As the answer, give a copy of each line below that includes the word "functional".

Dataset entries
....

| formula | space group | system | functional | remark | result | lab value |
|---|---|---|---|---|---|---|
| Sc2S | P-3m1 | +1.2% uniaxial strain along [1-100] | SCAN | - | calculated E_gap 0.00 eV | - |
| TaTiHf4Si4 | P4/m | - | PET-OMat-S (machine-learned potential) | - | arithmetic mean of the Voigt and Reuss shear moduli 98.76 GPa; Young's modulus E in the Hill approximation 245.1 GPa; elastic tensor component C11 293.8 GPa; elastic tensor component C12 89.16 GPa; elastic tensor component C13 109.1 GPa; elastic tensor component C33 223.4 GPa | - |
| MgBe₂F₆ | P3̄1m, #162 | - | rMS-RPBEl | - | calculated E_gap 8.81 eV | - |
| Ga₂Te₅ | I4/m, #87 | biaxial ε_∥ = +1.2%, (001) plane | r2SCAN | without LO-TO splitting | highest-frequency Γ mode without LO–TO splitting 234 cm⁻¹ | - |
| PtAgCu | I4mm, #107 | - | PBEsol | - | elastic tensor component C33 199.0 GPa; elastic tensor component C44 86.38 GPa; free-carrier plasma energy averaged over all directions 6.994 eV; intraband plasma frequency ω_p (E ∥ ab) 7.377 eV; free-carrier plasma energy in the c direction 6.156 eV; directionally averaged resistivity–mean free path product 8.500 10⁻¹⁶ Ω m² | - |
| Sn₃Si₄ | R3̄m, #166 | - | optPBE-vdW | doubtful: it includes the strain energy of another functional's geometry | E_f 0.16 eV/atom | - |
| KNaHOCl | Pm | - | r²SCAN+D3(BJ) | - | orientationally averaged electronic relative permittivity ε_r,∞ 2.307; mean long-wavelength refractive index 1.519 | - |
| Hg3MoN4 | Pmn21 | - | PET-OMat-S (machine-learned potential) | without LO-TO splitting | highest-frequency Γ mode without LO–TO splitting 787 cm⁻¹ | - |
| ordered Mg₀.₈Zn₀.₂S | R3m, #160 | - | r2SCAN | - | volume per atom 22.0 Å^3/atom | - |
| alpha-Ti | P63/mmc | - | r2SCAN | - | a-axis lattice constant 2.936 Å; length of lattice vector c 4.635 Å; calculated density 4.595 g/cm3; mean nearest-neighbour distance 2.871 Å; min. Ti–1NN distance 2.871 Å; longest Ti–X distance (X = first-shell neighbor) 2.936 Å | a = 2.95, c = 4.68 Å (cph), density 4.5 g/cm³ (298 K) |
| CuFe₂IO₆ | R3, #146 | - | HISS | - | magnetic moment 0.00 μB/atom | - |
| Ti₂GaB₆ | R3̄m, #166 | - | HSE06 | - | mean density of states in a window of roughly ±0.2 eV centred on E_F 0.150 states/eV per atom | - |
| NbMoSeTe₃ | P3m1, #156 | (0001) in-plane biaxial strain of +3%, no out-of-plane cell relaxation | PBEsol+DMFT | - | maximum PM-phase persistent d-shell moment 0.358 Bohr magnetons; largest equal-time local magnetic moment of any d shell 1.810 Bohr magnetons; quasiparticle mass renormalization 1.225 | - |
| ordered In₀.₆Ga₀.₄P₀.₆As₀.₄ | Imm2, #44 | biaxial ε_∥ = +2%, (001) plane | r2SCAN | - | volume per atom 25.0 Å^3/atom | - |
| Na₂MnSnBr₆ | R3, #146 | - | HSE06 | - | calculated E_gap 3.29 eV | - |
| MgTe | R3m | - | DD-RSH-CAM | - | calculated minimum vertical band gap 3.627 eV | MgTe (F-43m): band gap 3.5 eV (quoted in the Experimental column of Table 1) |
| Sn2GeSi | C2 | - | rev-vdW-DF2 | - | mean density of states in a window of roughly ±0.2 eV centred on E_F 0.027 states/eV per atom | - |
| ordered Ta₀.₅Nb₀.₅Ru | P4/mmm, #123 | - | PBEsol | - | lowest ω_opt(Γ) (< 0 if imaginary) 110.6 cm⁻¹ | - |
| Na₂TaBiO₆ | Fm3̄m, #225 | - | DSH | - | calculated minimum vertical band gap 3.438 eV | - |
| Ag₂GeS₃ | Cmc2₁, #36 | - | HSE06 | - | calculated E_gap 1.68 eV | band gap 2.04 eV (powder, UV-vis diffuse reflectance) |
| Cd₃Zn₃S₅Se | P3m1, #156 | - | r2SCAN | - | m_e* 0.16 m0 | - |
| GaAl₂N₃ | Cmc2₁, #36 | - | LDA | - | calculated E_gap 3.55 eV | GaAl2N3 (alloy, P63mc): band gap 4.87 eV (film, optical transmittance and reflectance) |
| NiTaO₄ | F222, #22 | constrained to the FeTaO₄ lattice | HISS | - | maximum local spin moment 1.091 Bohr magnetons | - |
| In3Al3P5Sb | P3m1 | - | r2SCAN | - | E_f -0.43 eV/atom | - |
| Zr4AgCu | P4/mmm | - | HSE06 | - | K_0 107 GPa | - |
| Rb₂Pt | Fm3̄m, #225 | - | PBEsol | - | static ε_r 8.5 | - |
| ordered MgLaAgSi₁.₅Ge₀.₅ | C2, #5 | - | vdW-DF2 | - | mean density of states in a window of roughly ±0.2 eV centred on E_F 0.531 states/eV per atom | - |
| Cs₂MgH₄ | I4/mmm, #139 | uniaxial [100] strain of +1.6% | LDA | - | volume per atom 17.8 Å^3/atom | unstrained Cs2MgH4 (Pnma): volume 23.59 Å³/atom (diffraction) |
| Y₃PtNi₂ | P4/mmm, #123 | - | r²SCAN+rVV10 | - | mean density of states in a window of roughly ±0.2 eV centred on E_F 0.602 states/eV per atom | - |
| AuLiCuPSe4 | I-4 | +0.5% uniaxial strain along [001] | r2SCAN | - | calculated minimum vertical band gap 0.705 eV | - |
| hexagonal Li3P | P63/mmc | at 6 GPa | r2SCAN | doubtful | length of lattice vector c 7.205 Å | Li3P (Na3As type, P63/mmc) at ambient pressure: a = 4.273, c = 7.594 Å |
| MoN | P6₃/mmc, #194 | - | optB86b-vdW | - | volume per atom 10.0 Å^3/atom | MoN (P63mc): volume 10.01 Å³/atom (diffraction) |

....

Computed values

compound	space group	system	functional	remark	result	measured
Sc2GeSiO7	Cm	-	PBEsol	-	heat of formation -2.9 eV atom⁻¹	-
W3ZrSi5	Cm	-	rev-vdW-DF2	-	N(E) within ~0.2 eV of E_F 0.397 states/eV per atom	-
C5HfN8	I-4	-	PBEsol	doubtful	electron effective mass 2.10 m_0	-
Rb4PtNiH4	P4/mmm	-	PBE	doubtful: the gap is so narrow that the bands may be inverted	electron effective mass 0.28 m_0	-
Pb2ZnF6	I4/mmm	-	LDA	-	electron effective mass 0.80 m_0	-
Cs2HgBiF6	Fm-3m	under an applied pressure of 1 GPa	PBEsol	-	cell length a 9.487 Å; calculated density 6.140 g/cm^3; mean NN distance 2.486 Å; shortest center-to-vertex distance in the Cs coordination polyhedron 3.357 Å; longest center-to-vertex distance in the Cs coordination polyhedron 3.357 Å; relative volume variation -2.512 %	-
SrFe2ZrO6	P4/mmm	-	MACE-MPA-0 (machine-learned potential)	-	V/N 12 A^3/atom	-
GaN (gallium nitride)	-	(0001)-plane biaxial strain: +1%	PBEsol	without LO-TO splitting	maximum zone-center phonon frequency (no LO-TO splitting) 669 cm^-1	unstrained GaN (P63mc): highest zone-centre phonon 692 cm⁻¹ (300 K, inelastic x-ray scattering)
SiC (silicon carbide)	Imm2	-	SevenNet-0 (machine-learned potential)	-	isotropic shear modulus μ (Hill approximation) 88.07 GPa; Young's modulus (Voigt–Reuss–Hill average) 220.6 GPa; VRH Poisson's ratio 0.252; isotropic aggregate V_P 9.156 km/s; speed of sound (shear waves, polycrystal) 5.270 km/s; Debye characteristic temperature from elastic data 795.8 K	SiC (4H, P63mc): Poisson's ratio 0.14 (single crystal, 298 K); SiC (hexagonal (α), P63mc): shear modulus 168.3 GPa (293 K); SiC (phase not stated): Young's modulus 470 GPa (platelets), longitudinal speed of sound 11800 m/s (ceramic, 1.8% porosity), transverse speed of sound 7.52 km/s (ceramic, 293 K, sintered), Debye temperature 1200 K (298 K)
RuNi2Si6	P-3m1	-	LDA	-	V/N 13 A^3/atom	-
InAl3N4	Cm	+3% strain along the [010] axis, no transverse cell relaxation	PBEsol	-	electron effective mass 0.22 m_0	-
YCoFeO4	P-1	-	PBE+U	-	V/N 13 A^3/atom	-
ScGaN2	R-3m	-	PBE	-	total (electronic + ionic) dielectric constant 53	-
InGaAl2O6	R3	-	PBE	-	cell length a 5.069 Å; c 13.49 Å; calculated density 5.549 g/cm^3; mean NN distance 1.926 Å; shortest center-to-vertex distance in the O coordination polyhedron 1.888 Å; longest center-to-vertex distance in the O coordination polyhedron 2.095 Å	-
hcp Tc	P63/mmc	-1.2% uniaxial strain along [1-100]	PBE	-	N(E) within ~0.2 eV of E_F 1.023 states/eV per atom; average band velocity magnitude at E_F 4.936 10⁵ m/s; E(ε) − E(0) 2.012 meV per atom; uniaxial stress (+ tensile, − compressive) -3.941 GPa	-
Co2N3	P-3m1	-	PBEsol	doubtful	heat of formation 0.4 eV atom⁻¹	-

....

Output for this exercise
| formula | space group | system | functional | remark | result | lab value |
| Sn₃Si₄ | R3̄m, #166 | - | optPBE-vdW | doubtful: it includes the strain energy of another functional's geometry | E_f 0.16 eV/atom | - |
compound	space group	system	functional	remark	result	measured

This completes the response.